I was visiting my grandparents in Harrogate and we stopped at a café for lunch. We were discussing what to order, when a woman on another table burst out in very loud, raucus laughter. My grandmother, who was a rather taciturn woman, glanced over and said, "I'll have what she's having".
We were watching a movie on TV, and a sword-wielding bad guy leaps down in front of the hero. He waves his sword around in a series of complicated moves, to demonstrate how good he is. The hero unsheathes his own sword and engages teh bad guy in a fight. The hero has a pistol in a holster strapped to his leg. My dad said, "Why didn't he just shoot him?"
We're at school, it's playtime, and another kid says something ridiculous. He seems to believe it's true. I say, "Surely you don't think that!" He says, "Yes I do, and don't call me Shirley."
Those are just examples. They all happened in different circumstances more than once. That "I'll have what she's/he's having" line was something I heard every once in a while if there was some kind of commotion while we were choosing what to eat off a menu. My dad pointed out a number of times that a hero with a gun who didn't use it when he could have was being pretty stupid ("He's a musketeer, why doesn't he use his musket?!"). The Shirley/surely pun was one of those fads that lasted two or three weeks before it died out, having reached our school from somewhere else (the name "Shirley" and the word "surely" aren't remotely homonyms in an East Yorkshire accent).

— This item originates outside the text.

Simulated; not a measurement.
{"formula": "K7SrBi2B15O30", "space_group": "R32", "property": "electric field gradients and quadrupole couplings", "method": {"name": "r²SCAN", "program": "dft", "known_error": "In our tests on 74 crystals, 83 quadrupole couplings of various elements lay typically 10% from the measured ones, and within 25% four times in five, though small ones can be far off."}, "notes": ["The gradients are for atoms at rest. Vzz is the tensor's principal value of largest size. A coupling is the size of eQVzz/h, for the isotope's tabulated quadrupole moment Q (Stone, IAEA, INDC(NDS)-0833, 2021, and for Bi arXiv:2503.19488). A site's number counts its element's sites in the structure's order. The gradients are calculated with harder PAW data than usual, which can change the gradients at elements other than Bi by about a tenth.", "Spin–orbit coupling is left out, which can move the gradients at and beside Bi. In our tests it moved some heavy elements' by next to nothing, and Bi's in Bi₂Se₃ by over half.", "The remaining notes are on the crystal's structure and ground state.", "With spin–orbit coupling a gap in r²SCAN is usually too narrow, so it needn't be nearer the real one than the gap without."], "caution": "Some of these results are doubtful; see the notes after them.", "values": {"sites": {"K1": {"Vzz_1e21_V_per_m2": 1.56, "asymmetry": 0.0, "isotope": "39K", "quadrupole_coupling_size_MHz": 2.27, "highest_NQR_line_MHz": 1.13}, "K2": {"Vzz_1e21_V_per_m2": -3.1, "asymmetry": 0.06, "isotope": "39K", "quadrupole_coupling_size_MHz": 4.52, "highest_NQR_line_MHz": 2.26}, "K3": {"Vzz_1e21_V_per_m2": -2.02, "asymmetry": 0.12, "isotope": "39K", "quadrupole_coupling_size_MHz": 2.95, "highest_NQR_line_MHz": 1.48}, "Sr": {"Vzz_1e21_V_per_m2": -12.9, "asymmetry": 0.0, "isotope": "87Sr", "quadrupole_coupling_size_MHz": 95.5, "highest_NQR_line_MHz": 15.9}, "Bi": {"Vzz_1e21_V_per_m2": -2.88, "asymmetry": 0.0, "Vzz_axis": "along c", "isotope": "209Bi", "quadrupole_coupling_size_MHz": 29.3, "highest_NQR_line_MHz": 4.89}, "B1": {"Vzz_1e21_V_per_m2": -0.34, "asymmetry": 0.04, "isotope": "11B", "quadrupole_coupling_size_MHz": 0.332, "highest_NQR_line_MHz": 0.166}, "B2": {"Vzz_1e21_V_per_m2": 2.99, "asymmetry": 0.41, "isotope": "11B", "quadrupole_coupling_size_MHz": 2.93, "highest_NQR_line_MHz": 1.51}, "B3": {"Vzz_1e21_V_per_m2": 2.99, "asymmetry": 0.45, "isotope": "11B", "quadrupole_coupling_size_MHz": 2.93, "highest_NQR_line_MHz": 1.52}, "O1": {"Vzz_1e21_V_per_m2": 8.32, "asymmetry": 0.2, "isotope": "17O", "quadrupole_coupling_size_MHz": 5.15, "highest_NQR_line_MHz": 1.53}, "O2": {"Vzz_1e21_V_per_m2": 7.4, "asymmetry": 0.66, "isotope": "17O", "quadrupole_coupling_size_MHz": 4.58, "highest_NQR_line_MHz": 1.28}, "O3": {"Vzz_1e21_V_per_m2": 8.16, "asymmetry": 0.12, "isotope": "17O", "quadrupole_coupling_size_MHz": 5.05, "highest_NQR_line_MHz": 1.51}, "O4": {"Vzz_1e21_V_per_m2": 5.03, "asymmetry": 0.99, "isotope": "17O", "quadrupole_coupling_size_MHz": 3.12, "highest_NQR_line_MHz": 0.826}, "O5": {"Vzz_1e21_V_per_m2": -5.46, "asymmetry": 0.75, "isotope": "17O", "quadrupole_coupling_size_MHz": 3.38, "highest_NQR_line_MHz": 0.931}}}, "structure": {"cell": {"a": 13.381, "c": 15.277}, "sites": [["K", "3a", 0, 0, 0], ["K", "9d", 0.5103, 0, 0], ["K", "9e", 0.5272, 0, 0.5], ["Sr", "3b", 0, 0, 0.5], ["Bi", "6c", 0, 0, 0.2659], ["B", "9d", 0.2496, 0, 0], ["B", "18f", 0.0831, 0.5229, 0.2828], ["B", "18f", 0.0966, 0.5332, 0.8008], ["O", "18f", 0.0104, 0.1897, 0.0776], ["O", "18f", 0.0199, 0.5202, 0.2092], ["O", "18f", 0.0316, 0.4359, 0.344], ["O", "18f", 0.0553, 0.9129, 0.6243], ["O", "18f", 0.0575, 0.8797, 0.1973]], "relaxed_in": "r²SCAN", "starting_structure": "a measured one from the Crystallography Open Database"}, "ground_state": {"method": "r²SCAN", "program": "dft", "energy_above_hull_meV_per_atom": 11, "magnetic_order": "none"}, "notes_on_the_results": {"notes": ["By Löwdin's projections, Bi's p orbital along the axis of Vzz holds 0.49 electrons, and the two across it 0.48 each on average. These counts move charge from anions to cations, so they compare only between sites with like neighbours, and to about 0.03 electron. In our tests an imbalance of under 0.2 electron followed the gradient poorly.", "Where the asymmetry is near 1, Vzz's sign and axis say little.", "The remaining notes are on the crystal's structure and ground state.", "The ground state's band edges weren't searched for again with spin–orbit coupling, so its gap with that may be too wide.", "Without spin–orbit coupling, a wide gap in r²SCAN of an oxide of Bi is typically within about 10% of the measured edge of absorption."]}, "run_times": {"this_property": ["r²SCAN single point with electric field gradients (55 atoms, 54 k-points, 800 eV cutoff): 66 s on 16 vCPUs (AMD EPYC).", "r²SCAN single point (55 atoms, 54 k-points): 45 s on 16 vCPUs (AMD EPYC).", "Together these used 30 vCPU-minutes."]}}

I didn't find that one-liner following the Meg Ryan fake orgasm scene in When Harry Met Sally funny, as I was expecting it. I did like it when Indiana Jones shot the swordsman in Raiders of the Lost Arc because to me it was as if finally my dad's complaints had been heard. I didn't laugh at the Shirley line in Airplane! because to me it had been done to death already and wasn't funny in the first place.
All three of these movie scenes are routinely described as being absolutely classic moments that are right up there with the best jokes in cinema history. Weird.